In addition, this process has the potential to significantly reduce
capital and operating costs.
- The initial testing phase for the Company's IPEP pilot has
concluded and results have been positive with excellent recovery
rates and evidence of stackable tailings. As a result of the
positive results thus far, the Company continues to make
enhancements and will operate and test the pilot through 2019.
FINANCIAL REVIEW
The Company continues to implement proven
strategies and its disciplined approach to capital allocation. As a
result, the financial position of Canadian Natural remains strong.
Canadian Natural’s adjusted funds flow generation, credit
facilities, US commercial paper program, access to capital markets,
diverse asset base and related flexible capital expenditure
programs all support a flexible financial position and provide the
appropriate financial resources for the near-, mid- and
long-term.
- The Company’s strategy is to
maintain a diverse portfolio balanced across various commodity
types. The Company achieved production levels of 1,078,813 BOE/d in
2018, with approximately 98% of total production located in G7
countries.
- Canadian Natural maintains a balance of products with current
approximate product mix on a BOE/d basis of 52% light crude oil and
SCO blends, 24% heavy crude oil blends and 24% natural gas, based
upon annual 2018 production.
- Canadian Natural’s production is resilient, as long life low
decline assets make up approximately 73% of 2018 annual liquids
production, including the Oil Sands Mining and Upgrading, Pelican
Lake and thermal in situ oil sands assets.
- In 2018, Canadian Natural delivered
adjusted funds flow in excess of net capital expenditures of
approximately $4,360 million, including deferred discounted
purchase consideration.
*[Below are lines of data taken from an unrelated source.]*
Relaxed structures: HfSeTe

One point defect at a time was put into a sheet of HfSeTe: Se vacancy (site 2 of 3); Hf vacancy (next to 4 Se and 2 Te); Hf vacancy (next to 3 Se and 3 Te). The perfect cell has 27 atoms. Its lattice was held, and the atoms relaxed.

A sheet of HfSeTe, relaxed in r2SCAN:
27
Lattice="-11.6796 0 0 5.8398 -10.0829 0 0 0 16.6916" pbc="T T F"
Te -7.786 -2.251 6.482
Te -3.893 -2.251 6.482
Te 0 -2.251 6.482
Se -3.893 -8.914 6.835
Se 0 -8.914 6.835
Se 3.893 -8.914 6.835
Se -5.84 -5.647 6.898
Se -1.947 -5.647 6.898
Se 1.947 -5.647 6.898
Hf -5.84 -10.076 8.3
Hf -1.947 -10.076 8.3
Hf 1.947 -10.076 8.3
Hf -3.893 -6.735 8.349
Hf 0 -6.735 8.349
Hf 3.893 -6.735 8.349
Hf -9.733 -3.353 8.306
Hf -5.84 -3.353 8.306
Hf -1.947 -3.353 8.306
Se -9.733 -1.119 9.767
Se -5.84 -1.119 9.767
Se -1.947 -1.119 9.767
Te -7.786 -4.426 10.127
Te -3.893 -4.426 10.127
Te 0 -4.426 10.127
Te -5.84 -7.894 10.174
Te -1.947 -7.894 10.174
Te 1.947 -7.894 10.174

A sheet of HfSeTe, relaxed in PBEsol:
27
Lattice="-11.3179 0 0 5.6589 -9.8726 0 0 0 16.6916" pbc="T T F"
Te -7.545 -2.192 6.461
Te -3.773 -2.192 6.461
Te 0 -2.192 6.461
Se -3.773 -8.738 6.799
Se 0 -8.738 6.799
Se 3.773 -8.738 6.799
Se -5.659 -5.508 6.845
Se -1.886 -5.508 6.845
Se 1.886 -5.508 6.845
Hf -5.659 -9.869 8.314
Hf -1.886 -9.869 8.314
Hf 1.886 -9.869 8.314
Hf -3.773 -6.597 8.323
Hf 0 -6.597 8.323
Hf 3.773 -6.597 8.323
Hf -9.432 -3.284 8.315
Hf -5.659 -3.284 8.315
Hf -1.886 -3.284 8.315
Se -9.432 -1.1 9.826
Se -5.659 -1.1 9.826
Se -1.886 -1.1 9.826
Te -5.659 -7.718 10.194
Te -1.886 -7.718 10.194
Te 1.886 -7.718 10.194
Te -7.545 -4.357 10.161
Te -3.773 -4.357 10.161
Te 0 -4.357 10.161

A sheet of HfSeTe, relaxed in r2SCAN+D3(BJ):
27
Lattice="-11.6305 0 0 5.8152 -10.0365 0 0 0 16.6916" pbc="T T F"
Te -7.754 -2.241 6.478
Te -3.877 -2.241 6.478
Te 0 -2.241 6.478
Se -3.877 -8.872 6.83
Se 0 -8.872 6.83
Se 3.877 -8.872 6.83
Se -5.815 -5.622 6.893
Se -1.938 -5.622 6.893
Se 1.938 -5.622 6.893
Hf -5.815 -10.03 8.298
Hf -1.938 -10.03 8.298
Hf 1.938 -10.03 8.298
Hf -9.692 -3.338 8.305
Hf -5.815 -3.338 8.305
Hf -1.938 -3.338 8.305
Hf -3.877 -6.703 8.353
Hf 0 -6.703 8.353
Hf 3.877 -6.703 8.353
Se -9.692 -1.113 9.772
Se -5.815 -1.113 9.772
Se -1.938 -1.113 9.772
Te -7.754 -4.404 10.131
Te -3.877 -4.404 10.131
Te 0 -4.404 10.131
Te -5.815 -7.859 10.178
Te -1.938 -7.859 10.178
Te 1.938 -7.859 10.178

A neutral Se vacancy (site 2 of 3) in a sheet of HfSeTe, 27-atom cell, relaxed in r2SCAN:
26
Lattice="-11.6796 0 0 5.8398 -10.0829 0 0 0 16.6916" pbc="T T F"
Te 0 -2.248 6.449
Te -7.744 -2.288 6.456
Te -3.935 -2.288 6.456
Se -3.898 -8.855 6.834
Se 0 -8.919 6.802
Se 3.898 -8.855 6.834
Se -1.972 -5.672 6.879
Se 1.972 -5.672 6.879
Hf -1.964 -10.078 8.224
Hf 1.964 -10.078 8.224
Hf 0 -6.719 8.303
Hf -1.939 -3.352 8.289
Hf 1.939 -3.352 8.289
Hf 0 -0.011 8.275
Hf -5.84 -3.031 8.436
Hf -3.608 -6.884 8.545
Hf 3.608 -6.884 8.545
Se -9.735 -1.119 9.744
Se -1.945 -1.119 9.744
Se -5.84 -0.976 9.854
Te -7.734 -4.458 10.027
Te -3.946 -4.458 10.027
Te -5.84 -7.827 10.08
Te 0 -4.429 10.12
Te -1.832 -7.975 10.275
Te 1.832 -7.975 10.275

A neutral Se vacancy (site 2 of 3) in a sheet of HfSeTe, 27-atom cell, relaxed in PBEsol:
26
Lattice="-11.3179 0 0 5.6589 -9.8726 0 0 0 16.6916" pbc="T T F"
Te -7.497 -2.248 6.438
Te -3.821 -2.248 6.438
Te 0 -2.187 6.442
Se 0 -8.73 6.746
Se -3.79 -8.66 6.8
Se 3.79 -8.66 6.8
Se -1.939 -5.541 6.834
Se 1.939 -5.541 6.834
Hf -1.905 -9.871 8.208
Hf 1.905 -9.871 8.208
Hf 0 -6.568 8.267
Hf -9.432 -3.286 8.296
Hf -1.886 -3.286 8.296
Hf 0 -0.021 8.297
Hf -3.541 -6.72 8.529
Hf 3.541 -6.72 8.529
Hf -5.659 -3.005 8.45
Se -9.42 -1.094 9.792
Se -1.898 -1.094 9.792
Se -5.659 -0.96 9.878
Te -5.659 -7.685 10.146
Te -7.508 -4.368 10.094
Te -3.81 -4.368 10.094
Te 0 -4.358 10.143
Te -1.772 -7.804 10.256
Te 1.772 -7.804 10.256

A neutral Se vacancy (site 2 of 3) in a sheet of HfSeTe, 27-atom cell, relaxed in r2SCAN+D3(BJ):
26
Lattice="-11.6305 0 0 5.8152 -10.0365 0 0 0 16.6916" pbc="T T F"
Te 0 -2.235 6.449
Te -7.71 -2.283 6.452
Te -3.92 -2.283 6.452
Se 0 -8.878 6.792
Se -3.884 -8.81 6.83
Se 3.884 -8.81 6.83
Se -1.969 -5.646 6.872
Se 1.969 -5.646 6.872
Hf -1.953 -10.033 8.218
Hf 1.953 -10.033 8.218
Hf 0 -6.685 8.302
Hf -1.933 -3.339 8.29
Hf 1.933 -3.339 8.29
Hf 0 -0.011 8.278
Hf -5.815 -3.033 8.435
Hf -3.601 -6.845 8.544
Hf 3.601 -6.845 8.544
Se -9.692 -1.112 9.75
Se -1.939 -1.112 9.75
Se -5.815 -0.979 9.853
Te -7.705 -4.434 10.043
Te -3.925 -4.434 10.043
Te -5.815 -7.793 10.092
Te 0 -4.409 10.124
Te -1.826 -7.939 10.271
Te 1.826 -7.939 10.271

A neutral Hf vacancy (next to 4 Se and 2 Te) in a sheet of HfSeTe, 27-atom cell, relaxed in r2SCAN:
26
Lattice="-11.6796 0 0 5.8398 -10.0829 0 0 0 16.6916" pbc="T T F"
Te -7.802 -2.224 6.361
Te -3.878 -2.224 6.361
Te 0 -2.178 6.45
Se -1.963 -5.754 6.84
Se 1.963 -5.754 6.84
Se 0 -8.986 6.865
Se -5.84 -5.615 6.894
Se -4.002 -9.012 7.097
Se 4.002 -9.012 7.097
Hf -1.852 -3.39 8.054
Hf 1.852 -3.39 8.054
Hf -5.84 -3.268 8.144
Hf -3.867 -6.835 8.267
Hf 0 -6.79 8.344
Hf 3.867 -6.835 8.267
Hf -7.822 -0.031 8.302
Hf -3.858 -0.031 8.302
Se -5.84 -1.094 9.727
Se -9.246 -1.691 9.945
Se -2.434 -1.691 9.945
Te 0 -4.474 9.998
Te -2.005 -7.894 10.195
Te 2.005 -7.894 10.195
Te -7.773 -4.122 10.197
Te -3.907 -4.122 10.197
Te -5.84 -6.69 10.471

A neutral Hf vacancy (next to 4 Se and 2 Te) in a sheet of HfSeTe, 27-atom cell, relaxed in PBEsol:
26
Lattice="-11.3179 0 0 5.6589 -9.8726 0 0 0 16.6916" pbc="T T F"
Te -7.551 -2.166 6.363
Te -3.767 -2.166 6.363
Te 0 -2.062 6.458
Se 0 -8.828 6.838
Se -1.892 -5.623 6.779
Se 1.892 -5.623 6.779
Se -5.659 -5.486 6.849
Se -3.918 -8.839 7.068
Se 3.918 -8.839 7.068
Hf -1.803 -3.31 8.067
Hf 1.803 -3.31 8.067
Hf -3.743 -6.68 8.249
Hf 3.743 -6.68 8.249
Hf -5.659 -3.223 8.185
Hf 0 -6.64 8.308
Hf -7.589 -0.032 8.322
Hf -3.729 -0.032 8.322
Se -5.659 -1.075 9.797
Te 0 -4.409 10.024
Se -9.012 -1.634 9.973
Se -2.306 -1.634 9.973
Te -1.95 -7.721 10.209
Te 1.95 -7.721 10.209
Te -7.556 -4.085 10.213
Te -3.762 -4.085 10.213
Te -5.659 -6.574 10.465

A neutral Hf vacancy (next to 4 Se and 2 Te) in a sheet of HfSeTe, 27-atom cell, relaxed in r2SCAN+D3(BJ):
26
Lattice="-11.6305 0 0 5.8152 -10.0365 0 0 0 16.6916" pbc="T T F"
Te -7.767 -2.215 6.361
Te -3.863 -2.215 6.361
Te 0 -2.159 6.448
Se -1.953 -5.727 6.831
Se 1.953 -5.727 6.831
Se 0 -8.947 6.86
Se -5.815 -5.588 6.888
Se -3.994 -8.974 7.094
Se 3.994 -8.974 7.094
Hf -1.844 -3.371 8.056
Hf 1.844 -3.371 8.056
Hf -5.815 -3.254 8.152
Hf -3.851 -6.801 8.265
Hf 0 -6.759 8.341
Hf 3.851 -6.801 8.265
Hf -7.793 -0.031 8.303
Hf -3.838 -0.031 8.303
Se -5.815 -1.087 9.735
Se -9.218 -1.675 9.948
Se -2.412 -1.675 9.948
Te 0 -4.454 10.002
Te -1.999 -7.857 10.197
Te 1.999 -7.857 10.197
Te -7.744 -4.112 10.2
Te -3.887 -4.112 10.2
Te -5.815 -6.67 10.47

A neutral Hf vacancy (next to 3 Se and 3 Te) in a sheet of HfSeTe, 27-atom cell, relaxed in r2SCAN:
26
Lattice="-11.6796 0 0 5.8398 -10.0829 0 0 0 16.6916" pbc="T T F"
Te -3.893 -2.265 6.385
Te -7.81 -2.155 6.486
Te 0.023 -2.155 6.486
Se 0.013 -8.956 6.831
Se 3.88 -8.956 6.831
Se 1.947 -5.558 6.805
Se -5.873 -5.638 6.858
Se -1.913 -5.638 6.858
Se -3.893 -8.728 7.251
Hf -7.749 -6.649 8.138
Hf -0.038 -6.649 8.138
Hf -5.841 -3.43 8.195
Hf -1.945 -3.43 8.195
Hf -9.733 -3.306 8.29
Hf -3.893 -0.09 8.263
Hf -5.801 -10.006 8.364
Hf -1.985 -10.006 8.364
Se -5.782 -1.218 9.768
Se -2.004 -1.218 9.768
Se -9.733 -1.132 9.847
Te -7.79 -4.437 10.08
Te 0.003 -4.437 10.08
Te -3.893 -4.328 10.07
Te 1.947 -8.019 10.297
Te -6.587 -8.01 10.367
Te -1.199 -8.01 10.367

A neutral Hf vacancy (next to 3 Se and 3 Te) in a sheet of HfSeTe, 27-atom cell, relaxed in PBEsol:
26
Lattice="-11.3179 0 0 5.6589 -9.8726 0 0 0 16.6916" pbc="T T F"
Te -3.773 -2.196 6.383
Te -7.561 -2.113 6.465
Te 0.016 -2.113 6.465
Se 1.886 -5.426 6.745
Se 0.008 -8.783 6.796
Se 3.764 -8.783 6.796
Se -5.627 -5.537 6.855
Se -1.918 -5.537 6.855
Se -3.773 -8.516 7.208
Hf -7.51 -6.522 8.125
Hf -0.035 -6.522 8.125
Hf -5.656 -3.355 8.207
Hf -1.889 -3.355 8.207
Hf -9.432 -3.252 8.283
Hf -3.773 -0.075 8.286
Hf -5.621 -9.81 8.365
Hf -1.924 -9.81 8.365
Se -5.612 -1.188 9.822
Se -1.933 -1.188 9.822
Se -9.432 -1.118 9.882
Te -7.545 -4.365 10.101
Te 0 -4.365 10.101
Te -3.773 -4.246 10.114
Te 1.886 -7.811 10.295
Te -6.331 -7.817 10.358
Te -1.215 -7.817 10.358

A neutral Hf vacancy (next to 3 Se and 3 Te) in a sheet of HfSeTe, 27-atom cell, relaxed in r2SCAN+D3(BJ):
26
Lattice="-11.6305 0 0 5.8152 -10.0365 0 0 0 16.6916" pbc="T T F"
Te -3.877 -2.255 6.385
Te -7.775 -2.144 6.484
Te 0.021 -2.144 6.484
Se 0.014 -8.917 6.828
Se 3.863 -8.917 6.828
Se 1.938 -5.532 6.797
Se -5.843 -5.617 6.851
Se -1.911 -5.617 6.851
Se -3.877 -8.676 7.248
Hf -7.716 -6.619 8.136
Hf -0.038 -6.619 8.136
Hf -5.814 -3.419 8.197
Hf -1.94 -3.419 8.197
Hf -9.692 -3.29 8.286
Hf -3.877 -0.089 8.27
Hf -5.776 -9.957 8.367
Hf -1.978 -9.957 8.367
Se -5.76 -1.214 9.775
Se -1.994 -1.214 9.775
Se -9.692 -1.125 9.853
Te -7.758 -4.416 10.082
Te 0.005 -4.416 10.082
Te -3.877 -4.335 10.071
Te 1.938 -7.974 10.298
Te -6.544 -7.962 10.367
Te -1.21 -7.962 10.367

After dividend requirements, free cash flow
totaled approximately $2,795 million in the year.
- Balance sheet strength and strong
financial performance were demonstrated in 2018 through reduced
long-term debt and upgraded credit ratings.
- Canadian Natural settled the deferred AOSP acquisition
liability totaling $481 million and reduced long-term debt by
approximately $1,835 million, including the impact of foreign
exchange, compared to 2017 levels.
- In 2018, Moody's Investors Service, Inc. upgraded the Company's
senior unsecured rating to Baa2 from Baa3 and its short term rating
to P-2 from P-3 with a stable outlook. Additionally, Standard &
Poor's revised the Company's rating outlook to BBB+/stable from
BBB+/negative.
- Canadian Natural maintains strong financial stability and
liquidity represented by cash balances, and committed and demand
bank credit facilities. At December 31, 2018 the Company had
approximately $4,824 million of available liquidity, including cash
and cash equivalents, an increase of approximately $574 million
from 2017 levels.
- As at December 31, 2018, debt to book capitalization improved
to 39.1% from 41.4% in 2017 and debt to adjusted EBITDA
strengthened to 2.0x from 2.7x in 2017.
- Returns to shareholders are a key
focus for Canadian Natural as the Company returned a total of
$2,844 million in the year, $1,562 million by way of dividends and
$1,282 million by way of share purchases.
- In the quarter, share purchases for cancellation totaled
10,845,000 common shares at a weighted average share price of
$37.67.
- In 2018, share purchases for cancellation totaled 30,857,727
common shares at a weighted average share price of $41.56.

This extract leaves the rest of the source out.